Arts notes

Lynne Cheney creates history book award

New York — Lynne Cheney, wife of Vice President Dick Cheney, has established a charitable fund that will finance an annual award for the best work of history written for young people.

The James Madison Book Award will have a cash prize of $10,000.

“I hope by recognizing books that teach children and young people about our country’s past, this award will encourage authors to take up this subject and publishers to seek out writers who can make American history come out alive,” Cheney, author of the children’s book “America: A Patriotic Primer,” said in a statement Thursday.

Selections will be made by an advisory panel that includes documentary maker Ken Burns, former presidential speechwriter Peggy Noonan and historian Michael Beschloss.
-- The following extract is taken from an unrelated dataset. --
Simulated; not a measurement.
{"formula": "Pd2B", "space_group": "Pnnm", "property": "shifts of the vibrations at Γ with pressure", "method": {"name": "harmonic modes at Γ, from force constants by perturbation theory in r²SCAN, in cells with 2% less and more volume, with the shape and atoms relaxed", "program": "The DFT code, with our own scripts for the modes and their slopes", "known_error": "In our only test on a metal, Sb, the slope was nearly twice the measured one, while in 14 insulators without moments, half of 62 measured slopes, all under 10 cm⁻¹ per GPa, were met within 0.4."}, "notes": ["A Grüneisen parameter is −d ln ν/d ln V, and a slope is that times the frequency over the bulk modulus, both at zero pressure and 0 K.", "In our tests, two codes' Grüneisen parameters differed by up to 0.15 for lines above 170 cm⁻¹, and mostly by up to 0.4 for those from 90 to 150, and none under 90 was compared. For a line near 90 cm⁻¹ that pressure softens fast, they were −5.9 and −4.4.", "The k-points can move a metal's low modes far: in our tests a denser mesh raised one by half in one metal, and made a large imaginary one real in another."], "caution": "Some of these results are doubtful; see the notes after them.", "values": {"highest_mode_slope_cm-1_per_GPa": 4.5, "highest_mode_gruneisen_parameter": 1.44, "least_gruneisen_parameter_of_modes_from_50_cm-1": 1.1, "modes": [{"frequency_cm-1": 94, "symmetry": "Ag", "allowed_in": "Raman", "gruneisen_parameter": 4.7, "slope_cm-1_per_GPa": 2.4, "kinetic_energy_and_motion": "Pd 100%"}, {"frequency_cm-1": 123, "symmetry": "Au", "allowed_in": "neither Raman nor infrared", "gruneisen_parameter": 1.1, "slope_cm-1_per_GPa": 0.7, "kinetic_energy_and_motion": "Pd 94%"}, {"frequency_cm-1": 125, "symmetry": "B2u", "allowed_in": "infrared", "gruneisen_parameter": 1.6, "slope_cm-1_per_GPa": 1.1, "kinetic_energy_and_motion": "Pd 96%"}, {"frequency_cm-1": 132, "symmetry": "B3u", "allowed_in": "infrared", "gruneisen_parameter": 1.1, "slope_cm-1_per_GPa": 0.8, "kinetic_energy_and_motion": "Pd 95%"}, {"frequency_cm-1": 140, "symmetry": "B2g", "allowed_in": "Raman", "gruneisen_parameter": 1.6, "slope_cm-1_per_GPa": 1.2, "kinetic_energy_and_motion": "Pd 100%"}, {"frequency_cm-1": 147, "symmetry": "B3g", "allowed_in": "Raman", "gruneisen_parameter": 1.8, "slope_cm-1_per_GPa": 1.4, "kinetic_energy_and_motion": "Pd 100%"}, {"frequency_cm-1": 149, "symmetry": "B1g", "allowed_in": "Raman", "gruneisen_parameter": 4.1, "slope_cm-1_per_GPa": 3.3, "kinetic_energy_and_motion": "Pd 100%"}, {"frequency_cm-1": 178, "symmetry": "Ag", "allowed_in": "Raman", "gruneisen_parameter": 1.45, "slope_cm-1_per_GPa": 1.4, "kinetic_energy_and_motion": "Pd 100%"}, {"frequency_cm-1": 246, "symmetry": "B1g", "allowed_in": "Raman", "gruneisen_parameter": 1.48, "slope_cm-1_per_GPa": 2.0, "kinetic_energy_and_motion": "Pd 100%"}, {"frequency_cm-1": 453, "symmetry": "B3u", "allowed_in": "infrared", "gruneisen_parameter": 2.05, "slope_cm-1_per_GPa": 5.0, "kinetic_energy_and_motion": "B 90%; stretches Pd–B"}, {"frequency_cm-1": 469, "symmetry": "B2u", "allowed_in": "infrared", "gruneisen_parameter": 2.17, "slope_cm-1_per_GPa": 5.5, "kinetic_energy_and_motion": "B 92%; stretches Pd–B"}, {"frequency_cm-1": 525, "symmetry": "Au", "allowed_in": "neither Raman nor infrared", "gruneisen_parameter": 1.56, "slope_cm-1_per_GPa": 4.4, "kinetic_energy_and_motion": "B 94%; stretches Pd–B"}, {"frequency_cm-1": 554, "symmetry": "B2u", "allowed_in": "infrared", "gruneisen_parameter": 1.45, "slope_cm-1_per_GPa": 4.4, "kinetic_energy_and_motion": "B 99%; stretches Pd–B"}, {"frequency_cm-1": 564, "symmetry": "B3u", "allowed_in": "infrared", "gruneisen_parameter": 1.59, "slope_cm-1_per_GPa": 4.9, "kinetic_energy_and_motion": "B 100%; stretches Pd–B"}, {"frequency_cm-1": 571, "symmetry": "B1u", "allowed_in": "infrared", "gruneisen_parameter": 1.44, "slope_cm-1_per_GPa": 4.5, "kinetic_energy_and_motion": "B 95%; stretches Pd–B"}], "bulk_modulus_GPa": 184, "percent_change_of_axes_for_1_percent_of_volume": {"a": 0.41, "b": 0.22, "c": 0.37}}, "structure": {"cell": {"a": 4.701, "b": 5.147, "c": 3.145}, "sites": [["Pd", "4g", 0.2547, 0.3437, 0], ["B", "2a", 0, 0, 0]], "relaxed_in": "r²SCAN", "starting_structure": "a measured one from the Crystallography Open Database"}, "ground_state": {"method": "r²SCAN", "program": "dft", "energy_above_hull_meV_per_atom": 0, "magnetic_order": "none"}, "notes_on_the_results": {"notes": ["If it's really a metal, free electrons largely hide the infrared lines.", "A separate calculation of its harmonic spectrum, by frozen waves, found no imaginary mode at its own wavevectors."]}, "run_times": {"this_property": ["r²SCAN relaxation in a fixed cell, 8 runs (6 atoms, 1,152 k-points): from 6 s (1 step) to 19 s (3 steps) on 16 vCPUs, summing to 82 s.", "r²SCAN DFPT Γ-point phonons with their ground state, 3 runs (6 atoms, 1,152 k-points): 4.0 to 5.1 min each on 16 vCPUs (AMD EPYC), summing to 14 min.", "Together these used 4.1 vCPU-hours."]}}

NEA takes Shakespeare on nationwide road tour

In an ambitious bid to unite Romeo and Juliet in Texarkana and install Othello in Anchorage, the National Endowment for the Arts on Wednesday announced details of a new Shakespearean touring program aimed at reaching 100 communities in 50 states.

The announcement in Washington — made on the 439th anniversary of the day Shakespeare is thought to have been born — depends upon a collaboration of six regional theater companies, the nonprofit Arts Midwest (based in Minneapolis) and the NEA.

The NEA’s spending on the venture is relatively modest — $3 million from a $116-million-a-year agency. But NEA Chairman Dana Gioia, a booster of the project since his January confirmation, describes it as the largest Shakespearean tour in U.S. history. He said the program has the backing of honorary chairpersons Laura Bush and Motion Picture Association of America President and CEO Jack Valenti, and includes companion educational programming.

For cities and towns on the “Shakespeare in American Communities” itinerary from September through November 2004, the arrival of theatrical heavyweights is likely to make larger waves than the complicity of the first lady. One central idea behind the program, NEA officials said, is to bring professional productions to venues that typically don’t have the money or population to attract performances of that quality.

Many scheduling details remain unsettled.